● **EXCERPTED TEXT**

----------

When building a machine learning model, our customers often ask "How much training data will we need?" It's rather like kids in the back seat of the car on a long journey, asking how much further until we get there? Just as a map can help us work out how far we have to go on a journey, we can generate Learning Curves that show the direction and likely number of training samples we will need to complete our model.
Obtaining data to train machine learning models can be an expensive and time consuming process: asking how much data is required is very reasonable.
It is easy to say that "more data is always better", but there are diminishing returns to adding more training data as a dataset grows.
When there are only 50 datapoints to learn from, adding 10 more can make a big difference to the model. When there are 500 datapoints, the next 10 will make less of a difference, and when there are 5000 datapoints they might make almost no difference at all.
To answer the question of how much data is needed, we can use 'Learning Curves'. A learning curve is created by building our machine learning models on successively larger portions of the current dataset - for example, we might train models with 10% of the current data, then 20%, 30%, and so on. We evaluate the performance of each of these models, and plot those results on a graph (as shown below).
The exact shape of the learning curve is different for every dataset, but they have a general trend - the model performance flattens out as the effect of diminishing returns kicks in. There is also an element of randomness in each learning curve's exact shape - for example, from the randomness in selecting the specific 10% used for the first portion of the dataset. We actually calculate the learning curve many times over and the final curve is an average - the variation between the individual curves is shown with a shaded area on the graph.
The final slope of the learning curve can be used to estimate the expected benefit (in terms of improved accuracy) of collecting new data, which can be weighed up against the cost (in time or money) of collecting that data. Alternatively if the customer requires a specific level of accuracy from their model, we can extrapolate the learning curve to estimate how much more data we'd need to reach that point (assuming we haven't passed it already!).
Of course, collecting a dataset is not just about the raw numbers of samples - it is also important to collect the right distribution of samples, to ensure that it is representative and robust (stay tuned for future posts!). At Sagitto, we work directly with our customers to understand their use-cases and to ensure their datasets and their models are of the highest possible quality.

----------

● **EXERCISE**
From the text on learning curves, list every dataset size, in datapoints, for which it describes the effect of 10 more, and give the stated effect beside each.

● **RECORDED INFORMATION**
----------

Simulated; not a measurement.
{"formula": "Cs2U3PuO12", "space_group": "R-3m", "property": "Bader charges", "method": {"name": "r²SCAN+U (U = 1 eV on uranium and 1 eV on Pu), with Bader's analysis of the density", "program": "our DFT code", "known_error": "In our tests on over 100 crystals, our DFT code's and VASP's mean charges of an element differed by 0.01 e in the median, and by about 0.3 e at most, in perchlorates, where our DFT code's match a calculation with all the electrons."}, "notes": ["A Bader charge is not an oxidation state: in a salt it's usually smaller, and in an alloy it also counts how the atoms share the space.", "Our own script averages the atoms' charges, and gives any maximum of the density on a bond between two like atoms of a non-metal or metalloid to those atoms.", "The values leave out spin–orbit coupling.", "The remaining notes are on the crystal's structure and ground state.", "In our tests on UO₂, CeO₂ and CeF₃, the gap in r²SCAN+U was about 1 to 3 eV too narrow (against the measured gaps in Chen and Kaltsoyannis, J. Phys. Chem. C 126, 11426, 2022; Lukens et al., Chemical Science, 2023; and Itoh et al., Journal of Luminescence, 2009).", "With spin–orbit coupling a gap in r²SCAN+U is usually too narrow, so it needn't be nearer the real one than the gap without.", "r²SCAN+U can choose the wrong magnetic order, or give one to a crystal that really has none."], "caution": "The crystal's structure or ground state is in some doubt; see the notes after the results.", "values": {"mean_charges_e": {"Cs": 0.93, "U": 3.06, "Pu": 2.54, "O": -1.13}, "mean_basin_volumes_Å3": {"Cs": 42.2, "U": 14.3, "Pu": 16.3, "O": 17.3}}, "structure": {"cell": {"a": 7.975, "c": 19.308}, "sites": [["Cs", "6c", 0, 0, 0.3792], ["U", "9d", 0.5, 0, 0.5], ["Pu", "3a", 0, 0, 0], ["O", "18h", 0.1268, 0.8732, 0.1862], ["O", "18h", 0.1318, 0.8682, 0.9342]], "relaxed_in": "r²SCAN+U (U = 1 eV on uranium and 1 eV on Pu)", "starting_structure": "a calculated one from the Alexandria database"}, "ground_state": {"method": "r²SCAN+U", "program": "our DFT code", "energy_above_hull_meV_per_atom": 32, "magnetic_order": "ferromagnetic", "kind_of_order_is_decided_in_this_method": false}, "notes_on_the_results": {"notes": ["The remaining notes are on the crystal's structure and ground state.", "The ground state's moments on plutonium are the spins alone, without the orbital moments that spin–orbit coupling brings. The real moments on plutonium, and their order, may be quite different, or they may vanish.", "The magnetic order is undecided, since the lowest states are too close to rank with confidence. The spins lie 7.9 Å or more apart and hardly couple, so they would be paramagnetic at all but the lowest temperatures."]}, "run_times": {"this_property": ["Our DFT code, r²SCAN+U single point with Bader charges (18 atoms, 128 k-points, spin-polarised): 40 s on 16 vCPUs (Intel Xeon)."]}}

----------

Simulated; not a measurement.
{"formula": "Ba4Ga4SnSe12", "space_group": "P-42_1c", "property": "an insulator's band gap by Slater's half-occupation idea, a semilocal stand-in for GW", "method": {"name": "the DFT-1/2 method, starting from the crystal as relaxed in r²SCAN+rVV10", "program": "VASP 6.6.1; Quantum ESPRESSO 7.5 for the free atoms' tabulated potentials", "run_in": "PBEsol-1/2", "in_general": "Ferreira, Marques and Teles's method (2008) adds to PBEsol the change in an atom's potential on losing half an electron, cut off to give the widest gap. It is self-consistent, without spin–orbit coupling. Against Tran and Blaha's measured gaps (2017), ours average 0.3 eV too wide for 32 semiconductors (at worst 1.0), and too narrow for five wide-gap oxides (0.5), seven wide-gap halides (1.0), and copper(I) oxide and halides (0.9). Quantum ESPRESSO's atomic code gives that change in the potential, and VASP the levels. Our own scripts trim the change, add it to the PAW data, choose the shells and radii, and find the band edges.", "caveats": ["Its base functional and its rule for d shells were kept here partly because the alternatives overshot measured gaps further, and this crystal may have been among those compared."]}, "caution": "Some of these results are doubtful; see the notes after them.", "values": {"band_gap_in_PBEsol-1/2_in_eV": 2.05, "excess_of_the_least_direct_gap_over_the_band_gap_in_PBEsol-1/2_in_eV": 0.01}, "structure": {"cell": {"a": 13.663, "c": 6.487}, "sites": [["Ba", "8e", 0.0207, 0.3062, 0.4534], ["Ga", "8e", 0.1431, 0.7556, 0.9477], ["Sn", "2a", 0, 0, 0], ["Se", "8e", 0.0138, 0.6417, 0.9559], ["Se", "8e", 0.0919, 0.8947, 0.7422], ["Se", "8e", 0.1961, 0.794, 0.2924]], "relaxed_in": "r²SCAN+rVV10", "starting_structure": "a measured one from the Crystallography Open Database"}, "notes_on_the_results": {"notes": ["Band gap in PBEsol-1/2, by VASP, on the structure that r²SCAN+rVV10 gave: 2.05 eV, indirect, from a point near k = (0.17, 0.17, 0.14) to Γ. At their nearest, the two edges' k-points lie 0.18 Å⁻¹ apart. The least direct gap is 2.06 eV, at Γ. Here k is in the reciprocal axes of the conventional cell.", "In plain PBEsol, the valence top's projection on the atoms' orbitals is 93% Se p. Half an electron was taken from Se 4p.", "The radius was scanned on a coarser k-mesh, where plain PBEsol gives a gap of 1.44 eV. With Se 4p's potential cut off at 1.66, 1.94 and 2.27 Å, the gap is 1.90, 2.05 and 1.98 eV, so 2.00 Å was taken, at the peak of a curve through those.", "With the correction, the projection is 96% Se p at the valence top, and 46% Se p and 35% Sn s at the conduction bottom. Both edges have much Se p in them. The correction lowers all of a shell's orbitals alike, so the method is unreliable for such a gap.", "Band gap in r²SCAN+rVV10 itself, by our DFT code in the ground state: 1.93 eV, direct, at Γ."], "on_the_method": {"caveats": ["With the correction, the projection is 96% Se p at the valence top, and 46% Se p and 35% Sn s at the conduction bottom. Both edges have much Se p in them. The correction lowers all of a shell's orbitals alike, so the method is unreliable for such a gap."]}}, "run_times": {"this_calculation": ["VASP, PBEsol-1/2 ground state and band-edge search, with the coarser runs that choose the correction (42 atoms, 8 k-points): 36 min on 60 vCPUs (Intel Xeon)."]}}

----------

● **EXERCISE OUTPUT**
- 50 datapoints: adding 10 more can make a big difference to the model.
- 500 datapoints: the next 10 will make less of a difference.
- 5000 datapoints: the next 10 might make almost no difference at all.